Given the well-diversified nature of the Old Mutual Namibian Dynamic Floor Fund and its moderate exposure to growth assets, the fund will continue to deliver returns in a risk-controlled framework with reduced volatility. The portfolio is still well positioned to meaningfully participate in any further equity market rallies. We do, however, remain cautious and are well placed to protect capital should markets retrace. This approach has served the portfolio well as it continues to provide the optimal blend of exposure to growth assets and capital protection.
  • Fund focus and objective  
The fund strives for long term capital growth as well as some level of capital protection, aiming to protect at least 90% of the net investment over a 12-month period. Through the use of a quantitative risk model, the fund aims to profit from a rising share market and protect against capital losses in a weak market.
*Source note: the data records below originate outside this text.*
At the ωB97M-V//r2SCAN+rVV10 level, P(OMe)3 adsorbed on α-cristobalite SiO2(101) with 4.9 single silanols per nm² (coverage 0.61 per nm², intact) (remark: the same calculation in r2SCAN+rVV10 missed its lab check) shows an adsorption energy (negative if bound) of -0.83 eV.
Compound  Method  Valence offset (film less substrate) [eV]  Conduction offset (film less substrate) [eV]
R-3m GaGeTe(0001) on P43212 Cu2S(102)  r2SCAN+rVV10 with HSE06 band edges  0.12  -0.40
Calculated properties

At the DFT (PBEsol) level, monolayer GeS (SnS type) (-2% zigzag strain, transverse lattice parameter fixed, optimized from a polar starting geometry) (remark: not checked against measurements) shows a lattice constant along the armchair axis of 4.031 Å, a lattice constant along the zigzag axis of 3.661 Å, a thickness between its outer atomic planes of 2.44 Å, a polar displacement of the metals along the armchair axis of 0.339 Å, an in-plane 2D polarization of 383 pC/m and an effective charge of a metal atom over its polar displacement of 5.2 e.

DFT results

crystal & space group & method & result \\
\hline
MnRhTe4 & P2/m & r2SCAN+rVV10 & magnitude of the Mn spin magnetic moment with spin-orbit coupling 3.63 Bohr magnetons \\
KHg2UCl6 & Fm-3m & r2SCAN+U & magnitude of the U spin magnetic moment with spin-orbit coupling 1.02 Bohr magnetons; net spin magnetisation including spin-orbit coupling 0.93 μB per formula unit \\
Within r²SCAN+rVV10, Y2Tl3O2 (I4/mmm, #139) is found to have a volume of 21.2 Å³ per atom.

We ran DFT-r2SCAN on Ti₄CuSnN₂ (P6̄m2) and found that its nearest neighbours (Ti–N) is 2.09 Å, its nearest neighbours (Ti–Cu) is 2.68 Å and its nearest neighbours (Ti–Sn) is 2.91 Å.
We ran DFT-r2SCAN on Sr₂Pd₆As (C2/m) and found that its nearest neighbours (Pd–As) is 2.49 Å and its nearest neighbours (Sr–Pd) is 3.00 Å.
We ran DFT-r2SCAN on Ba3MgGa2 (P21/c) and found that its nearest neighbours (Ga–Ga) is 2.61 Å, its nearest neighbours (Mg–Ga) is 2.79 Å and its nearest neighbours (Ba–Ga) is 3.31 Å.
When La5Ir2Pt (Cmcm) is calculated with DFT-r2SCAN, the nearest neighbours (La–Ir) is 2.79 Å and the nearest neighbours (La–Pt) is 2.93 Å.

First-principles data

With r2SCAN, we obtain for LaRuSi (P4/nmm, No. 129) ((001) in-plane biaxial strain of -4.5%) a cell volume per atom of 21 Å^3/atom. Measurements on unstrained LaRuSi (P4/nmm) find a volume of 20.92 Å³/atom (diffraction).
Calculations on SrCeO3 (P3m1, No. 156) ((0001) in-plane biaxial strain of -2%) with PBEsol+U yield a calculated direct gap Eg,dir of 2.486 eV.
Calculations on a nanosheet of Sn4S2SeTe with SCAN (remark: doubtful: it relaxed to a cell whose proportions differ from the given one's by over 8%) yield a CBM effective mass of 0.26 m_e.
Calculations on SnCdO2 (P4/nmm, No. 129) with PBE+D3(BJ) yield a density of 6.729 g cm⁻³, an average nearest-neighbor distance of 2.241 Å, an a-axis lattice constant of 4.053 Å, a lattice parameter c of 7.904 Å and an average Cd-site bond length (4 nearest neighbors) of 2.224 Å.
Calculations on Mg2TlAl (F-43m) (on the lattice of Mg2TlIn) with rSCAN yield an electronic density of states near the Fermi level (within about 0.2 eV) of 0.405 states/eV per atom.
With PBEsol, we obtain for NaAlTe2 (P3m1) a formation enthalpy of -0.4 eV/atom.
Calculations on W2Mo2S3Se5 (P3m1, No. 156) ((0001) in-plane biaxial strain of -1%) with LDA yield a CBM effective mass of 0.53 m_e.
Calculations on empressite (AgTe) with PET-OMat-S (machine-learned potential) yield a cell volume per atom of 27 Å^3/atom. As measured, it has a volume of 25.74 Å³/atom (diffraction).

Computed values

Pt<sub>3</sub>Sn/Ru/Pt(111) under −1.2% strain at 100 °C / RPBE energies in a Boltzmann average over cells with 0 to 3 CO / CO* coverage: 0.004 ML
{"compound": "TiFeCoPt", "space_group": "P4mm", "system": "+3% uniaxial strain along [110]", "method": "PET-OMat-S (machine-learned potential)", "V/N [Å³ per atom]": 14}
{"compound": "β-BiI", "space_group": "C2/m", "observed": "volume = 39.78 Å³/atom (diffraction)", "method": "DFT (LDA)", "V/N [Å³ per atom]": 38}
{"compound": "W3MoS2Se6", "space_group": "Pm", "system": "+1.5% uniaxial strain along [010]", "method": "GFN1-xTB (tight binding)", "V/N [Å³ per atom]": 19}
{"compound": "hexagonal Ru3Rh", "space_group": "P-6m2", "system": "(0001)-plane biaxial strain: -0.5%", "method": "PET-MAD-S 1.6 (machine-learned potential)", "V/N [Å³ per atom]": 13}
{"compound": "rhombohedral NbWAl10", "space_group": "R-3", "system": "uniaxial strain ∥ [0001]: -2%", "method": "DFT-PBEsol", "V/N [Å³ per atom]": 15}
{"compound": "trigonal TaNbCN", "space_group": "P3m1", "method": "DFT-r2SCAN", "V/N [Å³ per atom]": 14}
{"compound": "rhombohedral ordered Sc0.4In0.4Ga0.2N", "space_group": "R3m", "method": "DFT-PBEsol", "V/N [Å³ per atom]": 11}
{"compound": "Sn2CSe6", "space_group": "C222", "system": "at 3 GPa", "method": "PET-OMAD-S (machine-learned potential)", "V/N [Å³ per atom]": 30}
{"compound": "hexagonal Ba2H3NO6", "space_group": "P-62m", "system": "(0001)-plane biaxial strain: +3.6%", "observed": "unstrained Ba2H3NO6 (P-62m): volume = 13.09 Å³/atom (150 K, diffraction)", "method": "WC", "V/N [Å³ per atom]": 13}
{"compound": "cubic magnesium telluride", "space_group": "F-43m", "observed": "MgTe (P63mc): volume = 32.42 Å³/atom (diffraction)", "method": "WC", "V/N [Å³ per atom]": 33}
{"compound": "cubic ordered Ga0.75In0.25N", "space_group": "Pm-3m", "method": "DFT (LDA)", "V/N [Å³ per atom]": 10}
{"compound": "BaB6", "space_group": "Pm-3m", "system": "+3% biaxial strain in the (111) plane", "observed": "unstrained BaB6 (Pm-3m): volume = 11.11 Å³/atom (diffraction)", "method": "DFT-PBEsol", "V/N [Å³ per atom]": 11}
{"compound": "Pb3SeTe2", "space_group": "P-3m1", "system": "at 3 GPa", "method": "PET-OMat-S (machine-learned potential)", "V/N [Å³ per atom]": 31}
{"compound": "orthorhombic BaPbHfZrO6", "space_group": "Pmmm", "method": "PET-OMat-S (machine-learned potential)", "V/N [Å³ per atom]": 15}
{"compound": "cubic magnesium orthosilicate", "space_group": "Fd-3m", "observed": "volume = 9.36 Å³/atom (diffraction)", "method": "DFT-PBEsol", "V/N [Å³ per atom]": 9}
{"compound": "orthorhombic ordered PbZr0.5Ti0.5O3", "space_group": "Amm2", "method": "SevenNet-l3i5 (machine-learned potential)", "V/N [Å³ per atom]": 14}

Calculated properties

Within r2SCAN meta-GGA, a (010)-oriented film of Ca1 Ga2 Pt1 (approximately 10 Å thick, with Sr on the outermost Ca sites) is found to have a density of states within about 0.2 eV of the Fermi level of 0.426 states/eV per atom.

compound	space group	system	measured	functional	remark	result
orthorhombic Co3Pd	No. 59	-	-	EAM (force field)	-	volume 12.2 Å³/atom
tetragonal Ca2Au2STeF2	No. 99	-	-	r2SCAN+rVV10	-	calculated band gap 0.37 eV
cubic Ba2UCrO6	No. 225	-	-	PBEsol	-	bulk modulus 156 GPa
tetragonal SnCd4S2Te3	No. 107	lattice fixed to that of SnGe4S2Te3	-	r²SCAN	-	density of states within about 0.2 eV of the Fermi level 0.186 states/eV per atom
rhombohedral Lu6MoO12	No. 148	lattice fixed to that of Sc6MoO12	-	r²SCAN	-	bulk modulus 266 GPa
monoclinic Ni2Cu4In7Sn	No. 6	-	-	PBEsol	-	volume 18.9 Å³/atom
orthorhombic BaSr3O8	No. 25	-	-	HSE06	-	reflectance at 589 nm 6.030 %; refractive index at 589 nm 1.651; extinction coefficient at 589 nm 0.000; refractive index at 193 nm 1.805; extinction coefficient at 193 nm 0.164
RbAg2AuS2	C2/c	-	-	HSE06	-	volume 30.9 Å³/atom
tetragonal Mn3Co4Ga	No. 123	-	-	PBEsol	-	volume 11.1 Å³/atom
monoclinic Hf3TaSiGe	No. 5	-	-	PBEsol	-	volume 17.8 Å³/atom
orthorhombic WMoRu5Ir	No. 38	-	-	r²SCAN	-	lattice constant a 4.340 Å; lattice constant b 5.474 Å; lattice constant c 9.472 Å; density 14.43 g/cm³; mean distance to the nearest neighbour 2.677 Å
cubic CoNi5O8	No. 216	+2% biaxial strain parallel to (111)	-	PBEsol	doubtful	density of states within about 0.4 eV of the Fermi level 0.485 states/eV per atom; spin polarisation near the Fermi level -77.02 %; largest spin moment on one atom 2.269 μB; energy relative to the unstrained cell 6.741 meV/atom; mean in-plane stress, positive in tension 5.988 GPa
α-cristobalite GeO2	P41212	-	GeO2 (P42/mnm): volume 9.26 Å³/atom (diffraction)	optB86b-vdW	-	volume 14.2 Å³/atom
hexagonal Pd3Co	No. 194	-0.75% biaxial strain parallel to (0001)	unstrained Pd3Co (alloy, Fm-3m): saturation moment per atom 0.85 μB (magnetic induction)	r²SCAN	-	net magnetic moment 0.79 μB/atom
rhombohedral silver	No. 166	-	-	HSE06	-	density of states within about 0.2 eV of the Fermi level 0.239 states/eV per atom; mean Fermi velocity 15.54 10⁵ m/s
tetragonal Ba2Sc2O5	No. 123	6 GPa	-	PBEsol	-	mean electron effective mass 0.68 m_e
hexagonal Pd2Se	No. 194	-	Pd2Se (phase not stated): band gap 0 eV (a metal, no gap)	N12-SX	-	calculated band gap 0.00 eV
MgTe	P42/mnm	+1% uniaxial strain along [100]	-	HSE06+BSE	-	median energy of the optical transitions 4.385 eV
monoclinic C10H8Br2Fe	No. 4	1 GPa	-	HSE12s	-	calculated smallest direct gap 5.526 eV
tetragonal LaYTi2O6	No. 123	-	-	HSE06	-	calculated band gap 0.00 eV
orthorhombic Mn5Co	No. 47	-	-	SevenNet-l3i5 (machine-learned potential)	-	formation energy 0.09 eV/atom
orthorhombic HfTa2VO8	No. 21	3 GPa	-	r²SCAN	-	lattice constant a 5.578 Å; lattice constant b 9.882 Å; lattice constant c 5.583 Å; density 7.763 g/cm³; mean distance to the nearest neighbour 1.992 Å; shortest distance from O to its first shell of neighbours 1.965 Å
orthorhombic Ba2GaSe	No. 63	strained +4.5% in shear between [100] and [001]	-	r²SCAN	-	mean distance to the nearest neighbour 3.112 Å; shortest distance from Ba to its first shell of neighbours 3.225 Å; longest distance from Ba to its first shell of neighbours 3.579 Å
monoclinic NaP3O8	No. 12	-1% [001] uniaxial strain	-	HSE06	-	longest distance from P to its first shell of neighbours 1.696 Å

The fund invests across Namibian and South African shares, bonds and cash - moving from shares into fixed interest investments when the fund's value drops below a predetermined 'floor'. When markets start to move up, the fund increases its holdings in shares, tapping into these growth opportunities. The fund conforms to legislation governing retirement funds.
The fund is ideally suited to the more risk-averse investor whose priority is capital preservation but who still wants to participate in upside market growth. It suits investors who want:
* Protection of invested capital
* The level of capital protection to follow markets upwards
* Active equity management
The fund is also ideal for investors nearing or in retirement who want to protect their capital base, but still want access to some level of growth.
This is a moderate risk fund (risk rating 3). The risk management model aims to protect the portfolio value at a forward 'floor' level. The model will adjust the portfolio's asset allocation dynamically to protect capital. This form of portfolio protection is not a guarantee, but clearly a protective strategy only. The protective strategy is effective over typical 12-month rolling periods. Short term fund value fluctuations can occur. Alternative investment instruments will be used tactically to manage and limit downside risk, and to capture or lock in gains as and when they occur.